When one looks at lists of the great French novelists, certain names appear time and time again: Proust, Balzac, Zola, Flaubert, Hugo, Stendhal, Maupassant. They are all great writers. They are also all men. While some of the following writers are frequently represented on such lists, they are almost never among the first mentioned. They are acknowledged as significant within the French canon and all have had at least one work translated into English, but it behooves us, as readers, to seek out women writers, as they continue to be deprived of the most prestigious places in the canon.
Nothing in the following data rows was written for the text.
[4.74, 0.54, 45.21], [2.37, 0.97, 44.66], [4.74, 2.73, 44.66], [4.73, 5.47, 43.06], [2.36, 3.72, 43.06], [4.74, 3.28, 42.5], [2.37, 5.91, 42.5], [2.35, 3.18, 39.29], [4.73, 0.57, 39.3], [2.36, 1.0, 38.72], [4.73, 2.74, 38.72], [4.73, 5.49, 37.14], [2.35, 3.74, 37.13], [4.73, 3.31, 36.56], [2.36, 5.92, 36.56], [2.35, 3.18, 33.35], [4.73, 0.57, 33.36], [2.36, 1.0, 32.78], [4.73, 2.74, 32.78], [4.73, 5.49, 31.2], [2.35, 3.74, 31.19], [4.73, 3.31, 30.62], [2.36, 5.92, 30.62], [2.34, 3.22, 27.58], [4.7, 0.61, 27.32], [2.43, 1.12, 26.88], [0.05, 2.85, 26.98], [0.07, 5.64, 25.47], [2.44, 3.94, 25.46], [4.69, 3.52, 24.9], [2.32, 6.07, 24.91], [2.36, 14.13, 45.22], [4.74, 11.51, 45.21], [2.37, 11.94, 44.66], [4.74, 13.7, 44.66], [4.73, 16.44, 43.06], [2.36, 14.69, 43.06], [4.74, 14.25, 42.5], [2.37, 0.42, 42.5], [2.35, 14.15, 39.29], [4.73, 11.54, 39.3], [2.36, 11.97, 38.72], [4.73, 13.71, 38.72], [4.73, 16.46, 37.14], [2.35, 14.71, 37.13], [4.73, 14.28, 36.56], [2.36, 0.44, 36.56], [2.35, 14.15, 33.35], [4.73, 11.54, 33.36], [2.36, 11.97, 32.78], [4.73, 13.71, 32.78], [4.73, 16.46, 31.2], [2.35, 14.71, 31.19], [4.73, 14.28, 30.62], [2.36, 0.44, 30.62], [2.22, 14.36, 27.09], [4.61, 11.73, 27.42], [1.96, 12.18, 26.84], [4.34, 13.78, 26.78], [0.09, 0.12, 25.17], [2.42, 15.08, 24.2], [4.71, 14.41, 24.34], [2.26, 0.93, 24.5], [2.36, 8.65, 45.22], [4.74, 6.02, 45.21], [2.37, 6.46, 44.66], [4.74, 8.22, 44.66], [4.73, 10.96, 43.06], [2.36, 9.21, 43.06], [4.74, 8.77, 42.5], [2.37, 11.39, 42.5], [2.35, 8.66, 39.29], [4.73, 6.05, 39.3], [2.36, 6.49, 38.72], [4.73, 8.23, 38.72], [4.73, 10.97, 37.14], [2.35, 9.23, 37.13], [4.73, 8.8, 36.56], [2.36, 11.4, 36.56], [2.35, 8.66, 33.35], [4.73, 6.05, 33.36], [2.36, 6.49, 32.78], [4.73, 8.23, 32.78], [4.73, 10.97, 31.2], [2.35, 9.23, 31.19], [4.73, 8.8, 30.62], [2.36, 11.4, 30.62], [2.32, 8.94, 27.39], [4.72, 6.33, 27.6], [2.42, 6.71, 27.0], [0.05, 8.47, 26.92], [0.05, 10.91, 24.21], [2.45, 9.4, 25.24], [4.64, 8.65, 24.56], [2.32, 11.52, 24.47]], "largest_force_eV_per_A": 0.025}, "run_times": ["structure 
0.1168], ["Ga", 0.1667, 0.6667, 0.156], ["Ga", 0.3333, 1.0, 0.156], ["Ga", 0.1667, 0.1667, 0.156], ["Ga", 0.3333, 0.5, 0.156], ["Ga", 0.5, 0.8333, 0.156], ["Ga", 0.5, 0.3333, 0.156], ["Ga", 0.6667, 0.6667, 0.156], ["Ga", 0.8333, 1.0, 0.156], ["Ga", 0.6667, 0.1667, 0.156], ["Ga", 0.8333, 0.5, 0.156], ["Ga", 0.0, 0.8333, 0.156], ["Ga", 1.0, 0.3333, 0.156], ["N", 0.0, 0.5, 0.1688], ["N", 0.1667, 0.8333, 0.1688], ["N", 0.0, 0.0, 0.1688], ["N", 0.1667, 0.3333, 0.1688], ["N", 0.3333, 0.6667, 0.1688], ["N", 0.3333, 0.1667, 0.1688], ["N", 0.5, 0.5, 0.1688], ["N", 0.6667, 0.8333, 0.1688], ["N", 0.5, 0.0, 0.1688], ["N", 0.6667, 0.3333, 0.1688], ["N", 0.8333, 0.6667, 0.1688], ["N", 0.8333, 0.1667, 0.1688], ["Ga", 0.0, 0.5, 0.2079], ["Ga", 0.1667, 0.8333, 0.2079], ["Ga", 0.0, 0.0, 0.2079], ["Ga", 0.1667, 0.3333, 0.2079], ["Ga", 0.3333, 0.6667, 0.2079], ["Ga", 0.3333, 0.1667, 0.2079], ["Ga", 0.5, 0.5, 0.2079], ["Ga", 0.6667, 0.8333, 0.2079], ["Ga", 0.5, 0.0, 0.2079], ["Ga", 0.6667, 0.3333, 0.2079], ["Ga", 0.8333, 0.6667, 0.2079], ["Ga", 0.8333, 0.1667, 0.2079], ["N", 0.1667, 0.6667, 0.2208], ["N", 0.3333, 1.0, 0.2208], ["N", 0.1667, 0.1667, 0.2208], ["N", 0.3333, 0.5, 0.2208], ["N", 0.5, 0.8333, 0.2208], ["N", 0.5, 0.3333, 0.2208], ["N", 0.6667, 0.6667, 0.2208], ["N", 0.8333, 1.0, 0.2208], ["N", 0.6667, 0.1667, 0.2208], ["N", 0.8333, 0.5, 0.2208], ["N", 0.0, 0.8333, 0.2208], ["N", 1.0, 0.3333, 0.2208], ["H", 0.3333, 1.0, 0.2412], ["H", 0.1667, 0.1667, 0.2412], ["H", 0.3333, 0.5, 0.2412], ["H", 0.5, 0.8333, 0.2412], ["H", 0.6667, 0.6667, 0.2412], ["H", 0.6667, 0.1667, 0.2412], ["H", 0.8333, 0.5, 0.2412], ["H", 0.0, 0.8333, 0.2412], ["H", 1.0, 0.3333, 0.2412], ["O", 0.7286, 0.7074, 0.7284], ["Be", 0.1081, 0.3226, 0.667], ["N", 0.1412, 0.8035, 0.6579], ["Be", 0.9496, 0.2326, 0.8929], ["N", 0.7501, 0.9819, 0.7939], ["O", 0.5313, 0.8318, 0.7095], ["Pr", 0.6468, 0.838, 0.7544], ["N", 0.2517, 0.4729, 0.6577], ["O", 0.6026, 0.6904, 0.6681], ["O", 0.3951, 0.4718, 0.8953], ["N", 0.7096, 0.3397, 0.6015], ["O", 0.1833, 0.8075, 0.9618], ["O", 0.4481, 0.0275, 0.8862], ["O", 0.8977, 0.0146, 0.732], ["Pr", 0.1358, 0.2216, 0.8518], ["O", 0.3011, 0.153, 0.962], ["O", 0.5153, 0.8214, 0.9237], ["Pr", 0.0346, 0.5612, 0.7586], ["N", 0.3053, 0.6796, 0.6017], ["Be", 0.3624, 0.1182, 0.8914], ["O", 0.4907, 0.5006, 0.9629], ["Pr", 0.3458, 0.2223, 0.7404], ["O", 0.3579, 0.1938, 0.8649], ["O", 0.1875, 0.0003, 0.8983], ["O", 0.751, 0.6942, 0.8488], ["Pr", 0.9765, 0.835, 0.7321], ["Pr", 0.0058, 0.2596, 0.7255], ["O", 0.3422, 0.1142, 0.6373], ["N", 0.9509, 0.2865, 0.861], ["Pr", 0.1836, 0.0263, 0.6727], ["O", 0.574, 0.3946, 0.6508], ["O", 0.8668, 0.6004, 0.6588], ["Be", 0.8268, 0.8298, 0.8692], ["Pr", 0.6864, 0.5514, 0.6908], ["O", 0.1886, 0.5749, 0.7952], ["O", 0.9694, 0.8629, 0.7798], ["Pr", 0.5595, 0.427, 0.8663], ["O", 0.2019, 0.3114, 0.7513], ["N", 0.5553, 0.6508, 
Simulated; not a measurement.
{"formula": "Cu3SbS4", "space_group": "Pmn2_1", "property": "point defect", "of": {"defect": "W on Sb's site"}, "method": {"name": "r²SCAN supercell at one k-point, searched from several starting structures in PBEsol, corrected for its size, and set against HSE06's band edges", "program": "VASP 6.6.1, with our DFT code for the band edges and the permittivity, and pydefect 0.10.1 for the correction", "known_error": "Twenty donors' levels were 0.15 eV from measured ones on average, but the seven deeper than 0.1 eV were 0.4 off and the worst 1.4; formation energies were 0.5 eV off for Schottky and Frenkel pairs, nearly all in halides, and a like calculation of neutral oxygen vacancies was 0.8 eV off; those tests had no host whose gap r²SCAN closes."}, "notes": ["Charges from +1 to −1 were calculated, in a supercell of 64 atoms whose images lie 11.8 Å apart. There, at one mean-value k-point, away from Γ, VASP relaxed ten defect structures with PBEsol, and then, with r²SCAN, the best at each charge that the defect held. A relaxation stops, often at its first step in the second functional, once it is predicted to gain under 4 meV more in the first or 8 meV in the second, and that gain is counted. One that runs out of steps may have up to 50 meV left. The size correction (after Kumagai and Oba) uses a static permittivity of 19 to 26 by axis, from our DFT code's perturbation theory with r²SCAN. That functional gives this crystal next to no gap, so the permittivity is a rough one, from a coarse k-mesh that avoids the points of high symmetry.", "Where W has a partly filled d or f shell, its levels are less sure, since r²SCAN misplaces such a shell.", "Spin–orbit coupling is left out, though it is strong in the 5d shell of W, so any level or spin that involves that shell is less sure.", "The remaining notes are on the crystal's structure and ground state.", "A real form can lie above another if it is made at high pressure or temperature. DFT can also misrank two forms, as r²SCAN puts rutile above anatase, and hcp Co above bcc.", "r²SCAN puts Cu's and Ag's filled d levels too high, so such a compound's gap is typically 0.6 to 1.1 eV too narrow, and can close."], "caution": "Some of these results are doubtful; see the notes after them.", "values": {"host_band_gap_eV": 0.47, "stable_charges": [0, -1], "further_charges_may_be_stable": true, "transition_levels": [{"charges": "0/-1", "above_valence_band_eV": null, "below_conduction_band_eV": null}], "formation_energy_with_fermi_level_at_valence_band_top_eV": {"0": null, "-1": 1.56}, "formation_energy_with_fermi_level_in_mid_gap_eV": 1.32, "growth_for_these_energies": {"favours_the_defect": "most", "chemical_potentials_from_elements_at_0_K_eV": {"W": -2.72, "Sb": -0.85}, "in_equilibrium_with": ["the phases into which the crystal would decompose, in its place", "elemental S", "solid Cu₉Sb₄S₁₂ (structure by analogy)", "solid CuS from our own calculations", "solid WS₂ from the Materials Project"]}}, "structure": {"cell": {"a": 7.551, "b": 6.544, "c": 6.266}, "sites": [["Cu", "2a", 0, 0.1664, 0], ["Cu", "4b", 0.2514, 0.3316, 0.499], ["Sb", "2a", 0, 0.8333, 0.5026], ["S", "2a", 0, 0.1802, 0.6356], ["S", "2a", 0, 0.8324, 0.1145], ["S", "4b", 0.2388, 0.3428, 0.1352]], "relaxed_in": "r²SCAN", "starting_structure": "a calculated one from the Materials Project"}, "ground_state": {"method": "r²SCAN", "program": "our DFT code", "energy_above_hull_meV_per_atom": 21, "magnetic_order": "none"}, "notes_on_the_results": {"notes": ["Aligned by the mean electrostatic potential, HSE06's valence-band top lies 0.61 eV below r²SCAN's, and its conduction-band bottom 0.13 eV below r²SCAN's, whose gap is 0.00 eV with the supercell's settings. Since its bands meet or nearly do, r²SCAN's edges needn't be the same states as HSE06's, so whatever rests on them is rough. Unless it is said below, a deep level stays put while those edges move, so its depth changes by that edge's shift.", "The level (0/−1) isn't settled: at a charge of 0, not every starting structure settled in the search for a distortion that traps its hole. It isn't known whether the defect can turn positive.", "At a charge of −1, it has 4 S at 2.25 Å, where Sb had 4 S at 2.43 Å.", "These energies put the crystal 21 meV per atom above its competing phases of other formulas, which is within the functional's error, so it is taken as level with them, which narrows the chemical potentials' range or fixes them.", "These further numbers aren't settled. With a calculated band mass of 10 free-electron masses, a hydrogen-like model would bind the hole at a charge of 0 by roughly 0.29 eV, though it doesn't hold for so tight an orbit.", "These numbers aren't settled, and are only for information. With the Fermi level at the valence-band top, the formation energy came out at 1.45 eV or less at a charge of 0. A bound isn't a run's energy, but that of the next charge with a weakly bound carrier added.", "Each charge's spin was chosen at a k-point that splits degenerate levels, and in PBEsol unless another came close there, so a higher one may be the true one. With so narrow a gap in r²SCAN the bands are far from parabolic, so the band mass is rough, and so is a shallow level's depth. Only the nearest neighbours are listed, so longer bonds may be left out.", "The remaining notes are on the crystal's structure and ground state.", "Another structure of this formula, a measured one (COD 9011133) in space group I-42m, lies 7 meV per atom below the crystal."]}, "run_times": {"this_property": ["Our DFT code, r²SCAN single point (16 atoms, 36 k-points): 13 s on 4 vCPUs (AMD EPYC).", "Our DFT code, HSE06 single point with band energies, 2 runs (16 atoms, 54 k-points, bands at 4 k-points): 3.1 to 3.6 min each on 16 vCPUs (AMD EPYC).", "Our DFT code, HSE06 single point (16 atoms, 54 k-points): 1.7 min on 16 vCPUs (AMD EPYC).", "Our DFT code, r²SCAN single point with band energies (16 atoms, 64 k-points, bands at 4 k-points): 17 s on 4 vCPUs (AMD EPYC).", "Our DFT code, r²SCAN DFPT permittivity and Born charges with their ground state (16 atoms, 36 k-points): 4.6 min on 16 vCPUs (AMD EPYC).", "Our DFT code, r²SCAN DFPT Γ-point phonons with their ground state (16 atoms, 36 k-points): 47 min on 16 vCPUs (AMD EPYC).", "pydefect, finite-size charge corrections, 9 runs: 2 to 3 s each on 4 vCPUs (AMD EPYC), summing to 23 s.", "Its runs, timed or not, include those on the perfect crystal, and any on an element, but not those behind its hull of competing phases."]}}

The Mandarins (1954) - Simone de Beauvoir
Though widely considered an "autobiographical" novel, such an epithet rather minimizes the extraordinary richness of this novel of ideas, among them the notion that the novel, no matter how truthful in its details, is of its very nature a lie. Set in the aftermath of the American liberation of Paris, The Mandarins follows a set of French intellectuals struggling to channel their ties to the resistance into post-war political activity and grappling with survivors' guilt in the wake of so many of their compatriots' deaths. It is a nuanced distillation of feminism and existentialism through a fictional lens, essential for any students of those concepts.
Cheri (1920) - Colette
Though Gigi is by far Colette's best-known work in the English-speaking world, its brightness and hopefulness are decidedly anomalous in the author's oeuvre; Cheri, with its slight seediness and eventually disillusioning vision of dissipation, is much more representative of Colette's literary perspective. The novel recounts the affair between Cheri, a self-indulgent profligate, and Lea, a courtesan, who begin their amour when he is only nineteen and she is already forty three. The novel frankly addresses sex and love in the lives of women judged to be past their prime, and, though aesthetically it's quite delicious, it is a bitter and disenchanted story.
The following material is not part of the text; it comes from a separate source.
{"on_each_member's_sign": {"agree": 3, "disagree": 0}, "on_each_pair's_order": {"agree": 3, "disagree": 0}}, "all methods": {"on_each_member's_sign": {"agree": 3, "disagree": 0}, "on_each_pair's_order": {"agree": 3, "disagree": 0}}, "HSE06-D3(BJ) against r²SCAN+rVV10": {"on_each_member's_sign": {"agree": 3, "disagree": 0}, "on_each_pair's_order": {"agree": 3, "disagree": 0}, "mean_difference": 0.0467, "mean_absolute_difference_as_percent_of_the_mean_size": 4.2, "mean_absolute_difference_in_changes_between_members_as_percent_of_their_mean_size": 11.8}, "rev-vdW-DF2 against r²SCAN+rVV10": {"on_each_member's_sign": {"agree": 3, "disagree": 0}, "on_each_pair's_order": {"agree": 3, "disagree": 0}, "mean_difference": -0.13, "mean_absolute_difference_as_percent_of_the_mean_size": 4.6, "mean_absolute_difference_in_changes_between_members_as_percent_of_their_mean_size": 8.6}, "RPBE against r²SCAN+rVV10": {"on_each_member's_sign": {"agree": 3, "disagree": 0}, "on_each_pair's_order": {"agree": 3, "disagree": 0}, "mean_difference": 0.457, "mean_absolute_difference_as_percent_of_the_mean_size": 16.1, "mean_absolute_difference_in_changes_between_members_as_percent_of_their_mean_size": 16.7}}}, {"quantity": "the largest rise on the whole way from the reactants to the products, any desorption included, in eV", "methods_and_checks": [{"for": ["F"], "about": "Plane-wave PAW DFT on slabs in the DFT code, with no zero-point terms. A learned potential proposed the structures, r²SCAN+rVV10 converged them, and any other method is a single point on those. Where 19 saddles from the same search were set against experiments, mostly for small molecules on silicon and metals, r²SCAN+rVV10's energy from the gas was off by 0.38 eV on average (76% of their mean size), and too low in 18. Against seven measured activation energies of eliminations from silanes, halodisilanes and germanes in the gas, r²SCAN+rVV10 with zero-point terms was off by 0.18 eV on average (8%), and missed our mark on the changes between like reactions (0.28 eV off, or about 100% of their mean size). On those molecules ωB97M-V (7%) and CCSD(T) (5%) met our marks. The highest step of one atom's removal didn't predict the measured activation energies of eight whole etches of Si and SiO₂, and missed our mark. Four of those, all by halogens or their atoms, had a stage for which no path to a stable product was found, and the other four were off by 1.0 eV on average (about 80%). RPBE has no dispersion term, so can put a state that dispersion binds, as it does a large adsorbed molecule, far too high. The methods' agreement is therefore also counted without it. A value “on a cluster” is a hybrid's on the slab, corrected to the named method on a cluster that is cut from it, and so isn't independent of that hybrid's."}, {"for": ["Cl", "Br"], "about": "Plane-wave PAW DFT on slabs in the DFT code, with no zero-point terms. A learned potential proposed the structures, r²SCAN+rVV10 converged them, and any other method is a single point on those. Where 19 saddles from the same search were set against experiments, mostly for small molecules on silicon and metals, r²SCAN+rVV10's energy from the gas was off by 0.38 eV on average (76% of their mean size), and too low in 18. Against seven measured activation energies of eliminations from silanes, halodisilanes and germanes in the gas, r²SCAN+rVV10 with zero-point terms was off by 0.18 eV on average (8%), and missed our mark on the changes between like reactions (0.28 eV off, or about 100% of their mean size). On those molecules ωB97M-V (7%) and CCSD(T) (5%) met our marks. The highest step of one atom's removal didn't predict the measured activation energies of eight whole etches of Si and SiO₂, and missed our mark. Four of those, all by halogens or their atoms, had a stage for which no path to a stable product was found, and the other four were off by 1.0 eV on average (about 80%). RPBE has no dispersion term, so can put a state that dispersion binds, as it does a large adsorbed molecule, far too high. The methods' agreement is therefore also counted without it."}], "members": [{"member": "F", "note": "Its own record lists a doubt.", "r²SCAN+rVV10": 1.57, "CCSD(T) on a cluster": 1.91, "HSE06-D3(BJ)": 1.75, "rev-vdW-DF2": 1.56, "RPBE": 1.93, "ωB97M-V": 1.76}, {"member": "Cl", "note": "Its own record lists a doubt.", "r²SCAN+rVV10": 2.94, "HSE06-D3(BJ)": 3.01, "rev-vdW-DF2": 2.78, "RPBE": 3.59}, {"member": "Br", "note": "Its own record lists a doubt.", "r²SCAN+rVV10": 4.02, "HSE06-D3(BJ)": 3.91, "rev-vdW-DF2": 3.8, "RPBE": 4.66}], "agreement": {"margin": 0.03, "all methods but CCSD(T) on a cluster and RPBE": {"on_each_member's_sign": {"agree": 3, "disagree": 0}, "on_each_pair's_order": {"agree": 3, "disagree": 0}}, "all methods": {"on_each_member's_sign": {"agree": 3, "disagree": 0}, "on_each_pair's_order": {"agree": 3, "disagree": 0}}, "HSE06-D3(BJ) against r²SCAN+rVV10": {"on_each_member's_sign": {"agree": 3, "disagree": 0}, "on_each_pair's_order": {"agree": 3, "disagree": 0}, "mean_difference": 0.0467, "mean_absolute_difference_as_percent_of_the_mean_size": 4.2, "mean_absolute_difference_in_changes_between_members_as_percent_of_their_mean_size": 11.8}, "rev-vdW-DF2 against r²SCAN+rVV10": {"on_each_member's_sign": {"agree": 3, "disagree": 0}, "on_each_pair's_order": {"agree": 3, "disagree": 0}, "mean_difference": -0.13, "mean_absolute_difference_as_percent_of_the_mean_size": 4.6, "mean_absolute_difference_in_changes_between_members_as_percent_of_their_mean_size": 8.6}, "RPBE against r²SCAN+rVV10": {"on_each_member's_sign": {"agree": 3, "disagree": 0}, "on_each_pair's_order": {"agree": 3, "disagree": 0}, "mean_difference": 0.55, "mean_absolute_difference_as_percent_of_the_mean_size": 19.3, "mean_absolute_difference_in_changes_between_members_as_percent_of_their_mean_size": 11.8}}}, {"quantity": "the saddle's energy from the gas, in eV", "methods_and_checks": [{"for": ["F"], "about": "Plane-wave PAW DFT on slabs in the DFT code, with no zero-point terms. A learned potential proposed the structures, r²SCAN+rVV10 converged them, and any other method is a single point on those. Where 19 saddles from the same search were set against experiments, mostly for small molecules on silicon and metals, r²SCAN+rVV10's energy from the gas was off by 0.38 eV on average (76% of their mean size), and too low in 18. Against seven measured activation energies of eliminations from silanes, halodisilanes and germanes in the gas, r²SCAN+rVV10 with zero-point terms was off by 0.18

Letters from a Peruvian Woman (1747) - Francoise de Graffigny
This novel broke ground both for its feminist politics and its compassionate portrayal of a woman of color. Zilia, a kidnapped Peruvian princess, is brought to Europe as a curiosity. In her diary, she records, with intelligence, wit, and acuity, the bizarre class, race, and gender politics of colonialist France; remarkably, Zilia develops into an independent woman who pursues both an intellectual career and rejects the slavery-like conditions of marriage. This novel remains unique in the European canon, a fearless, tenacious answer to repressive cultural hierarchies.
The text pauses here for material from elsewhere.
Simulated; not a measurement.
{"formula": "Ca3Mg4Pd4", "space_group": "Immm", "property": "relaxed structure and formation energy", "method": {"name": "r²SCAN", "program": "dft", "known_error": "On alloys and other crystals with few anions or none in our tests, it missed measured formation enthalpies by 0.05 eV per atom and volumes by 1.5% on average. Its competing phases and elements may have used any of our builds. Put on one zero, their energies agreed within 0.13 meV per atom in nine of ten, but about one magnetic run in fifty ended in another state."}, "notes": ["A learned potential took the relaxation's first steps, and DFT finished it. No distortion of lower symmetry was looked for, except any that an order of spins or orbitals brings, so the crystal may be unstable against one.", "The hull is built from a list of measured and predicted phases of these elements, in the same method. Most of those were relaxed by a learned potential and then loosely by DFT, which in a few left the potential's cell as it was.", "In our tests the cohesive energies of 22 transition metals missed by 0.4 eV per atom on average, and a compound carries its elements' errors in proportion.", "The states at the Fermi level are averaged over about 0.1 eV.", "A label such as Ca1 counts that element's sites, in the structure's order.", "The formation energy is relative to fcc Ca, hcp Mg and fcc Pd (ferromagnetic in r²SCAN, unlike the real metal; the moments lower that metal by about 10 meV per Pd atom).", "Our list of phases has no other structure of this formula, so none was compared."], "structure": {"cell": {"a": 4.225, "b": 7.854, "c": 14.369}, "sites": [["Ca", "2a", 0, 0, 0], ["Ca", "4j", 0.5, 0, 0.383], ["Mg", "8l", 0, 0.3064, 0.327], ["Pd", "4h", 0, 0.1773, 0.5], ["Pd", "4i", 0, 0, 0.2264]], "relaxed_in": "r²SCAN", "before_relaxation": {"source": "a calculated one from the Alexandria database", "space_group": "Immm", "cell": {"a": 4.224, "b": 7.889, "c": 14.556}, "sites": [["Ca", "2a", 0, 0, 0], ["Ca", "4j", 0.5, 0, 0.3834], ["Mg", "8l", 0, 0.3059, 0.3272], ["Pd", "4h", 0, 0.1802, 0.5], ["Pd", "4i", 0, 0, 0.2268]]}}, "values": {"formation_energy_eV_per_atom": -0.571, "energy_above_hull_meV_per_atom": 49, "cohesive_energy_eV_per_atom": 3.25, "band_gap_eV": 0.0, "states_at_fermi_level_per_eV_per_atom": 0.4, "unenhanced_sommerfeld_coefficient_mJ_per_K2_per_mol_of_atoms": 0.93, "density_g_per_cm3": 4.48, "volume_Å3_per_atom": 21.67, "magnetic_order": "none", "dimensions_of_bonding": 3, "is_polar": false, "nearest_neighbours_Å": {"Mg–Pd": 2.68, "Ca–Pd": 3.04}, "neighbours": {"Ca1": "6 Pd (2 at 3.25 and 4 at 3.30 Å) and 8 Mg at 3.60 Å", "Ca2": "6 Pd (4 at 3.04 and 2 at 3.09 Å), 6 Mg (4 at 3.30 and 2 at 3.38 Å) and 1 Ca at 3.36 Å", "Mg": "4 Pd (1 at 2.68, 2 at 2.71 and 1 at 2.81 Å), 3 Mg (1 at 3.04 and 2 at 3.19 Å) and 5 Ca (2 at 3.30, 1 at 3.38 and 2 at 3.60 Å)", "Pd1": "2 Mg at 2.68 Å, 1 Pd at 2.78 Å and 6 Ca (4 at 3.04 and 2 at 3.30 Å)", "Pd2": "6 Mg (4 at 2.71 and 2 at 2.81 Å) and 3 Ca (2 at 3.09 and 1 at 3.25 Å)"}, "lowest_mixture_of_other_formulas": [{"formula": "CaMgPd", "space_group": "Pnma", "share_of_atoms": 0.818, "formation_energy_eV_per_atom": -0.6, "structure_is_from": "the Materials Project"}, {"formula": "MgPd", "space_group": "Pm-3m", "share_of_atoms": 0.182, "formation_energy_eV_per_atom": -0.717, "structure_is_from": "the Materials Project"}], "energy_above_that_mixture_meV_per_atom": 49}, "notes_on_the_results": {"notes": ["No lower state came from starting with parallel spins."]}, "run_times": {"relaxation_and_ground_state": ["The learned potential PET-MAD, first guess at the structure, which DFT may not use (11 atoms): 10 s on 4 vCPUs (AMD EPYC).", "r²SCAN single point, 4 runs (11 atoms): from 13 s (135 k-points, light settings) to 21 s (135 k-points, spin-polarised, light settings) on 4 vCPUs (AMD EPYC), summing to 72 s.", "r²SCAN single point (11 atoms, 432 k-points): 12 s on 16 vCPUs (AMD EPYC).", "r²SCAN relaxation (11 atoms, 192 k-points, 5 steps): 12 s on 16 vCPUs (AMD EPYC).", "r²SCAN single point with band energies (11 atoms, 192 k-points, bands at 176 k-points): 15 s on 16 vCPUs (AMD EPYC).", "Together these used 16 vCPU-minutes."]}}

Suite Francaise (2008, written 1942) - Irene Nemirovsky
This unfinished masterwork, written during the early years of World War II, remained incomplete because Nemirovsky, though Catholic, was of Jewish descent, and was sent to Auschwitz where she died of typhus. Suite Francaise has a sickening immediacy, written as it was in the very midst of the German occupation of Paris and the profound uncertainty under which the French were living, and it survives as an undeniable record of the French experience of World War II. Part one recounts the distraught Parisians' flight as the Germans marched in, while part two describes the bizarre re-assumption of daily life under occupation. Tragically, part three, meant to portray the formation of the resistance, was never written.
Indiana (1831) - George Sand
In the English-speaking world today, Sand is better known for her sexually adventurous life (depicted in multiple films, including Impromptu and Children of the Century) than for her sublime feminist novels, of which she wrote more than forty, many of which have yet to receive a translation. Indiana is both a grandly romantic story of illicit love and adultery and a damning critique of the Napoleonic Code, under which married women could not own property, claim responsibility for their children, or sue for divorce. Married at an appallingly young age to the elder Colonel Delmare, the sheltered Indiana is easily swept off her feet by the womanizing Raymon de Ramiere, who has already seduced her maid and foster sister Noun, a mixed race woman whose sympathetic portrayal was controversial upon the novel's release.